I have a problem which states as below:
A service station handles jobs of two types, A and B. (Multiple jobs can be processed simultaneously.) Arrivals of the two job types are independent Poisson processes with parameters
λ1=3andλ2=4per minute, respectively. Type A jobs stay in the service station for exactly one minute. Each type B job stays in the service station for a random but integer amount of time which is geometrically distributed, with mean equal to 2, and independent of everything else. The service station started operating at some time in the remote past.
the question asked:
At time 0, no job is present in the service station. What is the PMF of the number of type B jobs that arrive in the future, but before the first type A arrival?

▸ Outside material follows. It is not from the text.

DFT results

r2SCAN run on tetragonal Rb₂CdCl₂Br₂(100) (I4/mmm, no. 139), film 10.4 angstroms in thickness finished: electron affinity (EA) = 2.90 eV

this is a question from a MIT open course where the teaching assistant has kindly provided an answer as below:
$P(k) = (\frac{\lambda_{2}}{\lambda_{1}+\lambda_{2}})^k (\frac{\lambda_{1}}{\lambda_{1}+\lambda_{2}}) = (\frac{4}{7})^k (\frac{3}{7})$
it basically said the question was asking for the probability of the number of trials needed until the first success. i.e. a geometric distribution is what we used to describe this probability.
However my answer was different.
from the description we know B Arrival's PDF.
$P(k, \tau) = \frac{(\lambda_{2}\tau)^{k} e^{-\lambda_{2}\tau} }{k!}$
and given poisson process' interarrival time probability is described by expotential distribution, we could aslo derive from this the expected time of first arrival.
$E[T_{A}] = \frac{1}{\lambda} = \frac{1}{3}$
I think I can replace $\tau$ with expected arrival time of A and calculate the PDF of number of B arrivals.
$P(k, \frac{1}{3}) = \frac{\frac{4}{3}^{k} e^{-\frac{4}{3}} }{k!}$
I know it is asking for PMF and it makes sense to use geometric distribution under discrete time, but what's wrong with my PDF version?
could anyone explain to me if my answer is wrong and how it is wrong?